First published in The Times, Wednesday April 27 2016
Three Stars
A stage version of The Iliad, scripted by Chris Hannan and directed by Mark Thomson, is a mouth-watering prospect. The playwright has form when it comes to adaptions of the classics, having penned multi-award-winning productions of Crime and Punishment and The Three Musketeers, while Thomson, who is stepping down as artistic director of the Lyceum, is at his best when marshalling large ensembles through rich, intricate stories.
Homer’s epic poem of the Trojan War, described by the translator Caroline Alexander as “the Everest of literature”, is indeed a heroic undertaking for the departing director.
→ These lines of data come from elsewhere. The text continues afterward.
Crystal & Symmetry & System & Method & Remark & Result \\
\hline
bilayer Pt3Te4 & - & - & ML-r2SCAN+rVV10 & this method failed a lab check & reversible work of separation per unit interface area 0.627 J/m^2 \\
Li2MnSnO4 & P4122 & neutral O vacancy, O-rich & ML-r2SCAN+U & - & E$_f$ 4.42 eV \\
SeO$_2$ bilayer & - & - & ML-r2SCAN+rVV10 & this method failed a lab check & reversible work of separation per unit interface area 0.340 J/m^2 \\
amorphous tin-antimony-selenium (32 at.% Sn, 44 at.% Sb and 24 at.% Se) & - & - & ML-r2SCAN meta-GGA & a learned potential made the glass & low-frequency dielectric constant 41.8 \\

Machine-learning estimates (not first-principles results)

We ran ML-r2SCAN meta-GGA on a Pd₂As/ZnTe(110) Schottky contact and found that its interfacial energy γ is 0.7 J m⁻².

When the Si₀.₅₃₁₂₅Ge₀.₄₀₆₂₅Sn₀.₀₆₂₅/Si interface (substrate: Si₀.₀₃Ge₀.₉₇(110)) is calculated with ML-HSE06+SOC (remark: this method failed a lab check), the conduction-band edge of Si above that of Si₀.₅₃₁₂₅Ge₀.₄₀₆₂₅Sn₀.₀₆₂₅ is -0.3 eV.

We ran ML-r²SCAN+rVV10 on a-P-Zr-O (cation ratio P:Zr = 63:37) (remark: a learned potential made the glass) and found that its modulus of elasticity is 66 GPa.

When amorphous zinc-germanium-selenium (13 at.% Zn, 53 at.% Ge and 34 at.% Se) is calculated with ML-r²SCAN+rVV10 (remark: a learned potential made the glass), the modulus of elasticity is 53 GPa.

Neural-network predictions for real and hypothetical materials (not first-principles results).

* amorphous Al$_{2}$O$_{3}$ with a largely disordered Ni$_{3}$Ir metal gate: ML-r²SCAN (remark: a learned potential made the glass; this method failed a lab check) effective work function of the metal on the dielectric 4.81 eV
* amorphous Al$_{2}$O$_{3}$ with a largely disordered PtTi metal gate: ML-r²SCAN (remark: a learned potential made the glass; this method failed a lab check) effective work function of the metal on the dielectric 4.03 eV
* crystalline W3Al on amorphous Al2O3: ML-r²SCAN (remark: a learned potential made the glass; this method failed a lab check) effective work function of the metal on the dielectric 4.21 eV
* amorphous ZrO$_{2}$ with a crystalline GaWN$_{2}$ metal gate, interfacial oxygen 2 nm⁻²: ML-r²SCAN (remark: a learned potential made the glass; this method failed a lab check) effective work function of the metal on the dielectric 4.13 eV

ML-r²SCAN gives the (310) surface of Co2NiSi2 (P4/mbm) a work function of 4.85 eV.
ML-r²SCAN gives Y₃ThN₄ (Cmmm, orthorhombic) a compression modulus of 175 GPa.
ML-r2SCANh predicts that Ba₄Ca₂La₃Ta₃O₁₈ (P1, triclinic) has a static relative permittivity of 28.9.
ML-r²SCAN predicts that Ta₂RhSi₃ (P6₃/mmc, hexagonal) has a ρ(300 K) of 49 uOhm cm.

According to ML-DFT (r2SCAN), Ti2MnOs2AuSn2 (No. 115) has an energy width ΔE of the hyperbolic window of 0.000 eV.

At the ML-r2SCAN+rVV10 level, Nb5Rh3Au2Se20 (No. 36) shows an energy width ΔE of the hyperbolic window of 0.066 eV.

At the ML-DFT (r2SCAN) level, Ru2Pd3Au (No. 194) shows an energy width ΔE of the hyperbolic window of 0.000 eV.

According to ML-DFT (r2SCAN), Sc2InAg3 (No. 99) has an energy width ΔE of the hyperbolic window of 0.000 eV.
Surrogate-model predictions for known or invented materials (not simulated directly):

With ML-r2SCAN+rVV10, we obtain for amorphous Al0.57Mg0.22La0.21O0.91N0.32 (remark: a learned potential made the glass) a Young's modulus of 124 GPa.

Calculations on amorphous 52.8SiO2·25.8Al2O3·21.4GeO2 with ML-r2SCAN+rVV10 (remark: a learned potential made the glass) yield a Young's modulus of 81 GPa.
Learned estimates of DFT results for real and hypothetical materials (not simulated directly).

ML-HSE06 predicts that triclinic In6VBr6Cl2 in P-1 has a predicted bandgap of 1.61 eV.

Estimates, from a fitted model

# ML-estimated thermal conductivity [W/(m K)]; ML-estimated elastic modulus [GPa]; ML-estimated enthalpy of formation ΔH_f [eV/atom]; ML-estimated volume per atom [Å³]
Rb3InAg15SbTe12: 0.221, 27, -0.33, 28.2
Sr₂ZnSbS₅Ag: 0.55, 58, -1.22, 23.5
HoPO: 4.06, 150, -2.62, 15.90
Ga₂CoI₈: 0.76, 18, -0.52, 38.3
RuVAs: 10.2, 170, -0.43, 14.75
Bi₄Pb₄Sc₂S₁₃: 0.68, 62, -0.76, 24.6
Mn₁₂Fe₄Sm: 3.43, 170, -0.06, 13.33
GaSiSe3: 2.20, 47, -0.66, 23.8
NaYb₀.₁Lu₀.₉F₄: 3.32, 90, -3.99, 12.47
CeRbF₅: 1.77, 36, -3.72, 17.39
orthorhombic Pd₇Nd₂As₄ (Pmn2₁): 8.9, 110, -0.81, 17.57
NiFe₆GaNaO₁₂: 5.1, 160, -1.77, 10.81
Fe₃Cs₂V₂H₂O₁₀: 1.80, 61, -1.94, 14.86
Y₅La₃O₁₂: 3.78, 160, -3.86, 15.74
Rb₃P₂Br₉: 0.473, 18, -1.13, 33.8
Sc0.9Yb1.1Si2O7: 4.70, 200, -3.51, 12.08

Formula & Symmetry & Theory & Distance to the next valence band [eV] \\
\hline
orthorhombic ScSiO$_{2}$N & Cmcm & ML-DFT (r2SCAN) & 0.163 \\
orthorhombic K$_{3}$FI$_{2}$ & Immm & ML-r2SCAN+rVV10 & 0.007 \\
monoclinic NaKSiSe$_{3}$ & C2/m & ML-r2SCAN+rVV10 & 0.032 \\
triclinic CdSi$_{4}$HgH$_{12}$S$_{8}$ & P-1 & ML-r2SCAN+rVV10 & 0.040 \\
triclinic Cs$_{4}$(H$_{3}$AsO$_{4}$)(HSO$_{4}$)$_{2}$(SO$_{4}$) & P-1 & ML-DFT (r2SCAN) & 0.005 \\
orthorhombic AgAlTeS & I2$_{1}$2$_{1}$2$_{1}$ & ML-r2SCAN+rVV10 & 0.131 \\
monoclinic CsCd(SCN)$_{3}$ & P2$_{1}$/c & ML-DFT (r2SCAN) & 0.000 \\
orthorhombic Na$_{2}$ZrSeSO & Cmcm & ML-r2SCAN+rVV10 & 0.132 \\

Al₃TmY₂O₉ [P6₃/mmc] by ML-DFT (r2SCAN) => refractive index 1.9
chalcopyrite BeGeN₂, 300 K by ML-DFT (r2SCAN) => frequency below which heat is carried (90%) 246 cm-1
RaNbF6 [C2/m] by ML-r2SCAN shifted to the HSE06 gap => predicted onset above band gap 0.21 eV
NbMg₂Li₃O₆(111) [Fddd] by ML-DFT (r2SCAN) => filled surface states above valence top 0.27 eV
TiHfFr₄As₄O₁₆ [P1̄] by ML-r2SCAN shifted to the HSE06 gap => onset of direct absorption at 1 per μm 5.0 eV
CdZrO₃ [Pnma] by ML-DFT (r2SCAN) => gap slope with pressure 28 meV/GPa
V2AlSc [Immm] by ML-DFT (r2SCAN) => interband ε2 (0.5 eV) 37
HfO₂(010) (Pbca)/BaI₂(101) (Pnma) heterostructure, lattice match 3 by ML-r2SCAN+rVV10 with HSE06 band edges => conduction offset (film less substrate) 0.1 eV
CoYLaGeP₂C [C2/m] by ML-DFT (r2SCAN) => universal anisotropy index 0.8
I41/amd ScPO4(110) on P-3m1 MgBr2(0001) by ML-r2SCAN+rVV10 => interface dipole 0.1 eV
Lu7Zr8N16 [R-3m] by ML-DFT (r2SCAN) => highest plasma frequency 4.3 eV
CaH₂O₂ [P3₁21] by ML-GW (G0W0 from r2SCAN) => predicted least direct gap with spin-orbit coupling 8.2 eV
YBeAuSe₃ [Cm] by ML-DFT (r2SCAN) => mean longitudinal polar phonon 24 meV
Th₃N₄(011̄5) (R3̄m) with a Te₂O₅(100) (P2₁) overlayer by ML-r2SCAN+rVV10 => interface dipole 2.9 eV
C₁₀H₄I₄Au₂ [P1̄] by ML-r2SCAN+rVV10 => elastic constant (C44) 9 GPa
AuInHo [Amm2] by ML-DFT (r2SCAN) => cohesive energy 4.1 eV/atom
Ag₂BaSe₂O₈ [R3̄m] by ML-DFT (r2SCAN) => hole density of states mass 10 m_e
Al₃Ac [P6₃/mmc] by ML-DFT (r2SCAN) => reflectance (450 nm) 60 %
a-Hf-Y-Al-O (cation ratio Hf:Y:Al = 69:24:7) by ML-r2SCAN+rVV10 (remark: a learned potential made the glass) => mean coordination of the cations 6.3
ZrVZn [P4/nmm] by ML-DFT (r2SCAN) => transverse sound speed 2.8 km/s
C₁₀H₁₃Ti₅OSe [C2] by ML-r2SCAN+rVV10 => distance to the next conduction band 0.1 eV
Ga₂In₂NpH₁₆ [Immm] by ML-r2SCAN+rVV10 => magnetisation 0.01 T
HfSeS [C2/c] by ML-r2SCAN and r2SCAN+rVV10 => birefringence 0.79
CuPtO₃ [Ama2] by ML-DFT (r2SCAN) => mean phonon frequency 385 cm-1
Pd₁₄Al₄₄La₃Ca₆ [Pm] by ML-DFT (r2SCAN) => universal anisotropy index 0.18
Ba2AuGa3Ge4 [P-4m2] by ML-DFT (r2SCAN) => colour CIELAB (L*) 80
InHf₂Ir [P4/mmm] by ML-DFT (r2SCAN) => interband ε2 (0.75 eV) 31
Ir₄FeVMg₂ [Pnma] by ML-DFT (r2SCAN) => transverse sound speed 2.8 km/s
RhMg₄La [Cmmm] by ML-DFT (r2SCAN) => colour CIELAB (L*) 82
In₄NiLa [Cmcm] by ML-DFT (r2SCAN) => permittivity at 633 nm (ε1) -6
Pd₂MgSb [P4/mmm] by ML-DFT (r2SCAN) => resistivity times mean free path 12 ×10⁻¹⁶ Ω m²
Zn(0001) on MgO(001) (rock salt structure) by ML-r2SCAN+rVV10 => spacing 2.8 Å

Task: estimate the ML-DFT-r2SCAN result for MgCu2AgBiSe4 in P-1.
Answer: total (electronic + ionic) dielectric constant 22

Yet, while Thomson’s production features the occasional exhilarating scene of violent combat, with swords clashing and blood spattering, its fidelity to its source lies mainly in Hannan’s fascination with the complexities of Homer’s dramatis personae.
Hannan shows how the carnage of war arises from a mindboggling array of provocations, individual creeds and pathologies, from the unwavering sense of duty articulated by Hector, the Trojan warrior (Benjamin Dilloway), to the furious vengeance ignited in Achilles (Ben Turner) by the slaughter of his beloved Patroclus (Mark Holgate). The ostensible catalyst for the ten-year siege (the abduction of Helen by Paris) is dispatched in an amusing scene, in which the Prince of Troy (Peter Bray) is revealed as a flibbertigibbet. “I lose interest in things halfway through,” he shrugs.
The 12-strong cast navigates the blend of humour and seriousness in Hannan’s script honourably, even if the doubling of roles proves confusing and movement is constrained by Karen Tennent’s set, an oppressive structure of classical columns and pediments attached to metal girders which epitomises the clash of influences – classical and contemporary – in the staging. While Claire McKenzie’s music, a mix of battle cry and ululating paean sung by the cast, adds to the atmosphere, the action loses its fizz towards the end, with a drawn-out final scene between Achilles and Ron Donachie’s Priam.
The most powerful presence is Emmanuella Cole, who as Hera, embodies the fascinating idea of the affronted deity with the power to indulge her every whim, wreaking havoc in the process. She and Richard Conlon, as Zeus, capture brilliantly the fatigue and corruption wrought by immortality, with Cole turning on a sixpence between wry humour and something altogether more menacing.